**TASK INSTRUCTIONS**
Looking at the entries below, how many lines include the word "sheet"? Answer with the number alone.

(Records excerpted from a collection)
╔══
Computed values

compound	space group	functional	result	measured
AlSb	F-43m	PBE+D3	lattice constant a 6.150 Å	a = 6.136 Å (zincblende, 298 K)
B2 YAu	Pm-3m	rev-vdW-DF2	lattice constant a 3.576 Å	a = 3.559 Å (CsCl type, 298 K)
BNaO2	R-3c	r2SCAN+rVV10	lattice constant a 11.830 Å; lattice constant c 6.255 Å	a = 11.925, c = 6.439 Å (X-ray diffraction)
BaCoF4	Cmc21	HSE06+D3	lattice constant a 4.167 Å; lattice constant b 14.556 Å; lattice constant c 5.853 Å	a = 4.21 Å (on the paper's own axes)
sulvanite Cu3S4V	-	AM05	lattice constant a 5.344 Å	a = 5.38 Å (H2_4, diffraction)
melilite-type CdGe2OS6Sr2	-	r²SCAN	lattice constant a 9.665 Å; lattice constant c 6.240 Å	a = 9.573 Å (tetragonal)
PbAlO(BO3)	Pnma	vdW-DF2	lattice constant a 6.997 Å; lattice constant b 5.894 Å; lattice constant c 8.380 Å	a = 6.921, b = 5.713, c = 8.021 Å (diffraction, on the paper's own axes)
chalcopyrite GeP2Zn	-	LDA	lattice constant a 5.373 Å; lattice constant c 10.626 Å	a = 5.465, c = 10.771 Å (chalcopyrite)
AuCu3-type Pd3Y	-	HSE06	lattice constant a 4.100 Å	a = 4.061 Å (diffraction)
orthorhombic Ru2Si3	-	r²SCAN	lattice constant a 11.082 Å; lattice constant c 5.537 Å	a = 10.991, b = 8.905, c = 5.495 Å (diffraction, on the paper's own axes)
lakargiite (CaO3Zr)	-	r2SCAN0	lattice constant a 5.742 Å; lattice constant b 7.978 Å; lattice constant c 5.559 Å	a = 4.02 Å (perovskite, on the paper's own axes)
zinc blende AlAs	F-43m	GGA-PBE	lattice constant a 5.728 Å	a = 5.66 Å (zincblende, 291 K)
La2S5Zr	Pnma	optB86b-vdW	lattice constant a 11.399 Å; lattice constant b 8.231 Å; lattice constant c 7.367 Å	a = 11.478, b = 8.201, c = 7.38 Å (100 K, diffraction, on the paper's own axes)
Al2NiY	Cmcm	revTPSS	lattice constant a 4.018 Å; lattice constant b 10.188 Å; lattice constant c 6.820 Å	-
Li2WO3(TeO3)	P21/c	HSE06	lattice constant a 5.374 Å; lattice constant b 13.056 Å; cell angle β 124.88 degrees	-
B8Ce15N25	R-3c	r²SCAN	lattice constant a 14.226 Å; lattice constant c 20.911 Å	a = 14.5, c = 21.155 Å (diffraction)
First-principles data

compound & space group & theory & net magnetization [μB/atom] \\
\hline
BiFeO$_{4}$ & P2/c, #13 & r²SCAN+U & 0.00 \\
Y2PdSn6 & Cmmm & r²SCAN & 0.00 \\
B$_{4}$As$_{4}$S$_{7}$ & P-1, #2 & r²SCAN+rVV10 & 0.00 \\
MnCo & P4/nmm & r²SCAN & 0.00 \\
AgIn$_{3}$Se$_{5}$ & P1, #1 & r²SCAN+rVV10 & 0.00 \\
InGa4Sb5 & I-4 & HSE & 0.00 \\
PtInSn & P4/nmm, #129 & r²SCAN & 0.00 \\
CsSc$_{22}$C$_{17}$ & P-1, #2 & r²SCAN & 0.00 \\
ZrO2 & P-3m1 & r²SCAN+rVV10 & 0.00 \\
Cs2Ta(O2)ClF4 & Cmc21 & r²SCAN+rVV10 & 0.00 \\
AcSc$_{15}$Te$_{16}$ & P-3m1, #164 & r²SCAN+rVV10 & 0.00 \\
HfPt$_{5}$Sn & P4/mmm, #123 & DFT-LDA & 0.00 \\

Simulation summary

## BAl2P2As in I-4m2
DFT-PBEsol results
bulk modulus: 98 GPa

At the PBEsol on r2SCAN+rVV10 geometries level, TiO2 in the rutile structure with 2 W in place of Ti and 1 vacant Ti site for every 8 formula units (lowest-energy configuration found, zero stress, space group C2/m, axes of the ideal rutile cell with a ≤ b) (remark: not checked against measurements; its symmetry isn't settled) shows an avg. O Born effective charge (BEC, aa component) of -2.87 e, an average Z*_bb(O) of -2.87 e and a mean oxygen Born dynamical charge along c of -3.03 e.
According to r2SCAN, H diffusion along the coincidence interface of Ru(0001) with Ti-terminated TiN(111) (commensurate 16:13 interface supercell, rotated 13.9°, TiN strained 0.3%/0.3%) (remark: this method missed its lab check; an idealized interface) has an energy difference between substitutional H and the most stable state of H there of 1.59 eV and an interstitial H energy relative to the most stable H site there of 0.00 eV.
According to HSE06-D3(BJ)//r2SCAN+rVV10, the reaction H2(g) + Cl* → H* + HCl(g) (exchange with a surface group; the two bonds swap partners) at a surface Si atom on strained Si(001)-2x1:Cl (−3.0% in-plane, negative for compression) (surface cell area 2.22 nm²) (remark: not checked against measurements) has an E_a (relative to the adsorbed state) of 2.15 eV, a relative energy of the transition state (zero = separated reactants) of 2.10 eV and a barrier for the back reaction of the adsorbed products of 1.57 eV.
According to PBEsol, perovskite SrHfO3 with 2 Ba for Sr in 8 formula units (one quasi-random cell, stress-free, space group P21/m, pseudocubic axes a ≤ b ≤ c, single domain at 0 K and fixed strain) (remark: not checked against measurements) has a differential permittivity along b averaged over fields from −1 to +1 MV/cm of 35.4, a ΔP_b from 0 to 1 MV/cm (E ∥ b) of 3.05 μC/cm² and an energy storage density at 1 MV/cm along b of 1.53 J/cm³.
At the r2SCAN+rVV10 level, one V atom on free-standing graphene with a Stone-Wales defect (where it lands, in a periodic sheet of 72 atoms) shows a φ on the metal-atom side of 3.73 eV.
According to CCSD(T)//ωB97X-D3(BJ), the gas-phase dissociation SnH(NH2) → Sn(NH2) + H (remark: not checked against measurements) has a D_0 of 2.70 eV.
According to optB88-vdW//rev-vdW-DF2, the reaction SiCH3* + H* → CH4* + Si* on Si-terminated IrSi(011) (axes b < a < c) (remark: the same calculation in rev-vdW-DF2 missed its lab check) has a ΔE‡ from the separately adsorbed reactants of 1.82 eV.
At the harmonic transition-state theory on optB88-vdW//rev-vdW-DF2 level, the dissociation of BHN(C(CH3)(NCH3))(CH3)* into Me-amd* and BH* on Rh(111) (Me-amd: N,N'-dimethylacetamidinate) (remark: the same calculation in rev-vdW-DF2 missed its lab check on barriers; only an estimate, as no saddle converged) shows a 200 °C forward rate constant, log10(k/s⁻¹) of 6.6, a 300 °C forward rate constant, log10(k/s⁻¹) of 8.0, a 400 °C forward rate constant, log10(k/s⁻¹) of 8.9 and a lg(k_rev/s⁻¹) at 300 °C, site-normalised, unit coverages of 8.6.
At the rev-vdW-DF2 level, dissociation of adsorbed SiH2F2 into SiH2F* and F* on Si-terminated TaSi2(10-12) (remark: this method missed its lab check) shows an activation energy from the adsorbed reactant of 0.58 eV and a saddle-point energy with respect to the gaseous reactant of -0.23 eV.
According to r2SCAN on HSE06 geometries, a Ga monovacancy (V(Ga)) in indium gallium zinc oxide (InGaZnO4) (P2/m) (Ga and Zn ordered in rows, charge -2, spin 1/2, about Cs symmetry, nucleus: Ga with 5 O at 1.81 to 2.15 Å, 2.15 Å from the atom with the most spin) (remark: this charge is never the stable one; a lower, rearranged state exists; the state is in doubt) has a ⁶⁹Ga quadrupolar coupling constant C_Q of -18.7 MHz and a Voronoi spin population of the atom of -0.007 electrons.
At the r2SCAN+rVV10 level, lone platinum adatom on suspended monolayer 1H-MoSe2 with one oxygen dopant replacing an Se atom of the upper face (remark: this method missed its lab check) shows an E_sheet + E_free atom − E_sheet+atom at the most stable site of 3.00 eV, an E_TS (through-sheet penetration, free atom = 0) of -0.73 eV, an E_f at the lowest-energy site (μ_Pt = bulk Pt) of 3.11 eV, an energy of the penetration transition state referenced to bulk Pt of 5.38 eV, a relative energy of the deepest site (zero: adatom on pristine sheet) of -0.02 eV and an E_TS for penetration vs. adatom on the pristine sheet of 2.25 eV.
At the r2SCAN+rVV10 level, surface-fluorinated MgO(111) with an initial bridging F density of 13.1 nm⁻² and 2 additional F in place of each of 6.6 O per nm² (surface unit cell of 0.92 nm²) (remark: a rebuilt layer, which a real surface needn't reach) shows a vacuum level shift relative to the unmodified surface, referenced to the electrostatic potential deep in the slab of 0.53 eV.
At the PBE0-D3(BJ)//ωB97X-D3(BJ) level, e + FeI → Fe+ + I- + e (ion-pair production, gas phase) (remark: not checked against measurements; a ground state's spin is unsure) shows a reaction threshold energy from thermochemistry at 0 K of 7.11 eV.
At the r2SCAN+rVV10 level, a vacuum-separated HfO2 (-111) slab containing 2 cation layers and constructed from the monoclinic structure (space group P21/c) (lattice relaxed parallel to the surface, original as-cut areas, both faces bare) (remark: not checked against measurements; the k-mesh can miss a band edge) shows an ionization energy averaged over both surfaces of 7.22 eV, a mean of the top- and bottom-surface EAs of 2.40 eV and a calculated band gap E_g (counting any surface states) of 4.82 eV.
At the CCSD(T)//ωB97X-D3(BJ) level, N2F4 → NF2 + NF2 (gas phase) (parent molecule: tetrafluorohydrazine) (remark: not checked against measurements) shows a D_0 of 0.85 eV.
At the LDA level, Hf/C co-doped Al0.75Sc0.25N (8.33% Hf on metal sites, 8.33% C on anion sites) constrained to the flat-layered hexagonal geometry (fully relaxed, single Al32Sc12Hf4C4N44 SQS) (remark: the same calculation in HSE06 missed its lab check) shows a calculated band gap E_g (counting any defect levels) of 1.03 eV.
According to HSE06 + one-dimensional multiphonon theory, Cu on Si's site in 4H-SiC (P63mc) (on the hexagonal site of Si, net spin 3 μB at charge 0 and 2 μB at charge -1) (remark: other routes probably dominate; such values missed their lab check badly, and real capture can be far faster) has a direct nonradiative multiphonon hole capture cross section at T = 300 K, initial charge state -1 of 1e-21 cm², a direct nonradiative multiphonon hole capture cross section at T = 150 K, initial charge state -1 of 1e-21 cm², a direct nonradiative multiphonon hole capture cross section at T = 450 K, initial charge state -1 of 1.7e-21 cm², a direct multiphonon hole capture coefficient at 300 K for the defect in charge state -1 of 9.2e-15 cm³/s and an apparent activation energy E_σ for hole capture at charge -1, from the cross-section near 300 K of 0.02 eV.
According to ωB97M-V/SMD//B3LYP-D4, the fourth transition state in the aqueous cleavage of the Ge-O bond of GeF3-OGe(OH)3 (a cluster model of GeO2) by H2O2 (keeping its O-O bond) (3 further explicit waters, etchant at 1 mol/L, associative path; at this point: H transfer) has a Wiberg index of the scissile Ge–O bond to the leaving group of 0.52, an IAO-derived charge of the germanium center of 1.79 e and a leaving-oxygen IAO charge of -0.86 e.
According to r2SCAN+rVV10, Hf0.5Zr0.5O2 in the tetragonal P42/nmc structure with Y replacing 12.5% of the cations, charge-balanced by vacancies on 3.12% of the O sites (ε_xx = ε_yy = 0% referred to the polar phase's (001) plane, this phase's own lowest-energy orientation, one SQS realization, Hf14Zr14Y4O62) (remark: not checked against measurements; the tetragonal cell is distorted, and is tetragonal only on average) has a smallest of the three pseudocubic lattice parameters of 5.079 Å, a second-longest pseudocubic lattice parameter of 5.113 Å and a max(a_pc, b_pc, c_pc) of 5.255 Å.
At the HSE06 on r2SCAN geometries level, an In atom (bonded to 5 O; 3.63 Å from the defect) at an O vacancy holding two H (charge 0; as two H on metals; the missing O was bonded to 1 In and 2 Ga; nearest metals Ga at 1.9 Å, Ga at 2.0 Å, In at 2.2 Å, In at 3.5 Å and Ga at 3.7 Å) in amorphous InGaO_x (In/Ga = 1/1) (remark: such values missed their lab check, which had only other elements; a learned potential made the glass) shows a quadrupole coupling constant C_Q of ¹¹⁵In of -193 MHz.
At the PBE0-D3(BJ)//ωB97X-D3(BJ) level, the dissociative attachment process e + MnO(OH) → O + Mn(OH)⁻ in the gas phase (remark: not checked against measurements) shows a reaction threshold energy from thermochemistry at 0 K of 3.26 eV.
At the r2SCAN on r2SCAN+rVV10 geometries level, a Ga atom (bonded to 3 C, and to O of the surface) of intact adsorbed GaMe3 on hydroxylated (0001) surface of α-Al2O3 with a bridging OH density of 15.3 nm⁻² (surface concentration Γ = 0.73 nm⁻²) shows an initial-state Bader charge of Ga (no core hole) of 1.35 e, a QTAIM charge of Ga in the presence of the core hole, including the hole's charge of 1.62 e and a screening electrons gained by the adsorbate with the core hole (Bader count, which overstates charge transfer) of 0.15.
According to LAK + Landauer transport, the fcc Ir(111)/Ti-terminated NaCl-type TiN(111) (7 atomic layers)/fcc Ir(111) stack (stack listed bottom to top, 16:13:16 surface unit cells, maximum strain 0.5%, twist between close-packed rows of successive crystals 14° then 14°, leads twinned) (remark: the same calculation in r2SCAN missed its lab check on sharp joins of pure metals; an idealized interface) has a specific resistance of 1.85 fΩ m², a ⟨R⟩, average electron reflection probability of 77.4 % and a Landauer conductance divided by cross-sectional area of 0.4182 ×10¹⁵ S/m².
According to r2SCAN+rVV10, MoO2Cl2 adsorbed on a full inhibitor layer of butylphosphonic acid (bound by BuPO3H2 + OH* → PC4H10O3* + H2O; 3.4 per nm²), less one molecule per cell, on amorphous SiO2 with 4.1 OH per nm² (1.45 nm² cell) (remark: one patch of a glass that a learned potential made; the slab has a lower form) has a nearest-neighbour distance from the molecule's O to surface H of 1.75 Å, a closest Mo···O contact, Mo of the molecule to O of an inhibitor of 2.05 Å, a z-position of the precursor Mo relative to the top heavy atom of the undisturbed layer of -3.8 Å and a Bader charge of the adsorbate of -0.15 e.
Simulation summary

- Lu3NiGa2In3 (space group P-62m): PET-OMat-S (machine-learned potential) cell volume per atom 20.9 Å^3/atom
DFT results

Formula & Space group & System & Method & Remark & Result & experiment \\
\hline
ordered HgSe$_{0.8}$Te$_{0.2}$ & I-4m2 & ε_[001] = +1%, uniaxial & MACE-MPA-0 (machine-learned potential) & - & ΔE vs. the undeformed cell 0.191 meV per atom; stress along the uniaxial loading direction (positive for tension) 0.193 GPa & - \\
Na$_{6}$PtV$_{2}$F$_{18}$ & P1 & - & PBE+U & - & maximum spin magnetic moment on a single atom 0.980 μ_B & - \\
LiCaCuAl & F-43m & - & WC & - & density of states N(E) averaged over approximately E$_{F}$ ± 0.2 eV 0.610 states/eV per atom; average band velocity magnitude at E$_{F}$ 4.136 10⁵ m/s & - \\
hcp Re & P6$_{3}$/mmc & - & vdW-DF-C09 & - & density of states N(E) averaged over approximately E$_{F}$ ± 0.2 eV 0.845 states/eV per atom; average band velocity magnitude at E$_{F}$ 5.628 10⁵ m/s; intraband plasma frequency ω$_{p}$ (isotropic average) 7.858 eV; unscreened plasma energy in the basal plane 7.235 eV; ω$_{p}$ ∥ c 8.976 eV; bulk resistivity × MFP, directional mean 5.734 10⁻¹⁶ Ω m² & - \\
Cu$_{2}$InAlTe$_{4}$ & I-4 & - & r2SCAN+rVV10 & doubtful & conduction-band effective mass 0.11 mₑ & - \\
TiNiGe$_{2}$ & Pmn2$_{1}$ & under biaxial strain of -2.25% in the (001) plane & DFT (PBEsol) & - & density of states N(E) averaged over approximately E$_{F}$ ± 0.2 eV 0.414 states/eV per atom; ΔE vs. the undeformed cell 12.62 meV per atom; mean in-plane stress σ$_{∥}$ (positive = tensile) -6.426 GPa & - \\
Ga$_{2}$AlAs$_{3}$ & P3m1 & - & PET-OMat-S (machine-learned potential) & - & bulk modulus B 62 GPa & - \\
InGaSe$_{2}$Te & R3m & under an applied pressure of 2 GPa & PBE+D3(BJ) & - & volume 23.5 Å3/atom & - \\
In$_{3}$Al$_{2}$GaN$_{3}$As$_{3}$ & Cm & - & DFT (PBE) & - & volume 19.9 Å3/atom & - \\
Hf2SnGeO8 & Immm & +1% biaxial strain in the (100) plane & DFT (PBEsol) & - & volume 11.8 Å3/atom & - \\
Sr$_{2}$HfPbO$_{6}$ & P4/mmm & under an applied pressure of 6 GPa & PET-OMat-S (machine-learned potential) & - & bulk modulus B 163 GPa & - \\
TaWMoN$_{3}$ & P3m1 & - & PET-MAD-S 1.6 (machine-learned potential) & - & shear modulus (VRH average) 103.1 GPa; Young's modulus (Voigt–Reuss–Hill average) 276.1 GPa; C$_{11}$ 479.3 GPa; C$_{12}$ 184.2 GPa; C$_{13}$ 173.6 GPa; C$_{33}$ 557.5 GPa & - \\
NaK3S2 & Fd-3m & on the lattice of NaAg3S2 & DFT-LDA & - & lowest optical phonon frequency at Γ (imaginary shown as negative) 37.78 1/cm; optical birefringence (extraordinary minus ordinary) 0.000 & - \\
Fe$_{5}$Pt$_{2}$Ni$_{4}$Ag & Pmm2 & [010], [001] shear strain component = +2.25% & DFT (PBEsol) & - & nearest-neighbor distance averaged over all atoms 2.529 angstrom; shortest Ni–neighbor distance in the first coordination shell 2.512 angstrom; maximum distance from Ni to its first-shell neighbors 2.637 angstrom & - \\
Zr$_{2}$SnGeO$_{8}$ & Cmm2 & - & MACE-MPA-0 (machine-learned potential) & without LO-TO splitting & highest optical phonon frequency at Γ 736 1/cm & - \\
Cs$_{2}$SnI$_{6}$ & Fm-3m & - & DFT (PBE) & - & volume 48.6 Å3/atom & volume = 43.67 Å³/atom (293 K, diffraction) \\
{"compound": "CeCoCr2O8", "space_group": "Cm, #8", "method": "r2SCAN+U", "principal EFG component Vzz at the Co site [×10²¹ V/m²]": -8.90, "EFG asymmetry parameter η at the Co site": 0.08, "abs(CQ) for Co [MHz]": 90.3, "position of the highest-frequency peak in the cobalt NQR spectrum [MHz]": 19.3}
{"compound": "SrZn2Ga2", "space_group": "I4/mmm", "method": "r2SCAN", "principal EFG component Vzz at the Sr site [×10²¹ V/m²]": 2.58, "EFG asymmetry parameter η at the Sr site": 0.00, "abs(CQ) for Sr [MHz]": 19.0, "position of the highest-frequency peak in the strontium NQR spectrum [MHz]": 3.17, "principal EFG component Vzz at the Zn site [×10²¹ V/m²]": -1.47, "EFG asymmetry parameter η at the Zn site": 0.00}
{"compound": "Ag2BiGeTe4", "space_group": "I-42m, #121", "method": "r2SCAN+rVV10", "principal EFG component Vzz at the Ge site [×10²¹ V/m²]": -2.70, "EFG asymmetry parameter η at the Ge site": 0.00, "abs(CQ) for Ge [MHz]": 12.8, "position of the highest-frequency peak in the germanium NQR spectrum [MHz]": 2.14, "principal EFG component Vzz at the Te site [×10²¹ V/m²]": 42.5, "EFG asymmetry parameter η at the Te site": 0.36}
{"compound": "As2CuSe", "space_group": "P3m1, #156", "method": "r2SCAN+rVV10", "principal EFG component Vzz at the Cu site [×10²¹ V/m²]": 0.47, "EFG asymmetry parameter η at the Cu site": 0.00, "abs(CQ) for Cu [MHz]": 2.48, "position of the highest-frequency peak in the copper NQR spectrum [MHz]": 1.24, "principal EFG component Vzz at the Se site [×10²¹ V/m²]": -1.09, "EFG asymmetry parameter η at the Se site": 0.00}
{"compound": "Br4CoK", "space_group": "Fddd, #70", "method": "r2SCAN+U+rVV10", "principal EFG component Vzz at the K site [×10²¹ V/m²]": -0.74, "EFG asymmetry parameter η at the K site": 0.76, "abs(CQ) for K [MHz]": 1.08, "position of the highest-frequency peak in the potassium NQR spectrum [MHz]": 0.588, "principal EFG component Vzz at the Co site [×10²¹ V/m²]": 14.8, "EFG asymmetry parameter η at the Co site": 0.50}
{"compound": "Cu4FePt7", "space_group": "C2/m, #12", "method": "r2SCAN", "principal EFG component Vzz at the Fe site [×10²¹ V/m²]": -3.35, "EFG asymmetry parameter η at the Fe site": 0.22}
{"compound": "LaCo2GaC", "space_group": "Cmcm", "method": "r2SCAN", "principal EFG component Vzz at the La site [×10²¹ V/m²]": -10.4, "EFG asymmetry parameter η at the La site": 0.28, "abs(CQ) for La [MHz]": 51.6, "position of the highest-frequency peak in the lanthanum NQR spectrum [MHz]": 11.0, "principal EFG component Vzz at the Co site [×10²¹ V/m²]": -2.36, "EFG asymmetry parameter η at the Co site": 0.49}
{"compound": "InNZr2 MAX phase", "method": "r2SCAN", "principal EFG component Vzz at the Zr site [×10²¹ V/m²]": 3.05, "EFG asymmetry parameter η at the Zr site": 0.00, "abs(CQ) for Zr [MHz]": 13.0, "position of the highest-frequency peak in the zirconium NQR spectrum [MHz]": 3.90, "principal EFG component Vzz at the In site [×10²¹ V/m²]": -24.3, "EFG asymmetry parameter η at the In site": 0.00}
{"compound": "C3Cr2Tb2", "space_group": "C2/m, #12", "method": "r2SCAN", "principal EFG component Vzz at the Cr site [×10²¹ V/m²]": 1.15, "EFG asymmetry parameter η at the Cr site": 0.44, "abs(CQ) for Cr [MHz]": 4.18, "position of the highest-frequency peak in the chromium NQR spectrum [MHz]": 2.16}
{"compound": "PdSe4Te2", "space_group": "Cmmm, #65", "method": "r2SCAN+rVV10", "principal EFG component Vzz at the Te site [×10²¹ V/m²]": 13.2, "EFG asymmetry parameter η at the Te site": 0.65}
{"compound": "Cu5GaP", "space_group": "P4/mmm", "method": "r2SCAN", "principal EFG component Vzz at the Ga site [×10²¹ V/m²]": -4.52, "EFG asymmetry parameter η at the Ga site": 0.00, "abs(CQ) for Ga [MHz]": 18.7, "position of the highest-frequency peak in the gallium NQR spectrum [MHz]": 9.34, "principal EFG component Vzz at the P site [×10²¹ V/m²]": 6.03, "EFG asymmetry parameter η at the P site": 0.00}
{"compound": "AgGe3Y2", "space_group": "Fmmm, #69", "method": "r2SCAN", "principal EFG component Vzz at the Ag site [×10²¹ V/m²]": 2.60, "EFG asymmetry parameter η at the Ag site": 0.04}
{"compound": "Bi2Hf2Ni4Sb2Zr", "space_group": "I-42m, #121", "method": "r2SCAN", "principal EFG component Vzz at the Bi site [×10²¹ V/m²]": 21.6, "EFG asymmetry parameter η at the Bi site": 0.37, "abs(CQ) for Bi [MHz]": 220, "position of the highest-frequency peak in the bismuth NQR spectrum [MHz]": 36.3, "principal EFG component Vzz at the Sb site [×10²¹ V/m²]": -7.25, "EFG asymmetry parameter η at the Sb site": 0.06}
{"compound": "InLaTe3Zn", "space_group": "P21/m, #11", "method": "r2SCAN+rVV10", "principal EFG component Vzz at the La site [×10²¹ V/m²]": 2.88, "EFG asymmetry parameter η at the La site": 0.40, "abs(CQ) for La [MHz]": 14.3, "position of the highest-frequency peak in the lanthanum NQR spectrum [MHz]": 3.02, "principal EFG component Vzz at the Zn site [×10²¹ V/m²]": -0.55, "EFG asymmetry parameter η at the Zn site": 0.78}
{"compound": "double perovskite Ca2LuO6Ta", "method": "r2SCAN", "principal EFG component Vzz at the Ca site [×10²¹ V/m²]": -2.57, "EFG asymmetry parameter η at the Ca site": 0.44, "abs(CQ) for Ca [MHz]": 2.53, "position of the highest-frequency peak in the calcium NQR spectrum [MHz]": 0.532, "principal EFG component Vzz at the Lu site [×10²¹ V/m²]": 5.60, "EFG asymmetry parameter η at the Lu site": 0.69}
{"compound": "S6TiZr2", "space_group": "C2/m, #12", "method": "r2SCAN+rVV10", "principal EFG component Vzz at the Zr site [×10²¹ V/m²]": -1.47, "EFG asymmetry parameter η at the Zr site": 0.48, "abs(CQ) for Zr [MHz]": 6.24, "position of the highest-frequency peak in the zirconium NQR spectrum [MHz]": 1.80, "principal EFG component Vzz at the Ti site [×10²¹ V/m²]": -1.81, "EFG asymmetry parameter η at the Ti site": 0.11}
╚══
**SOLUTION FOR THIS TASK**
2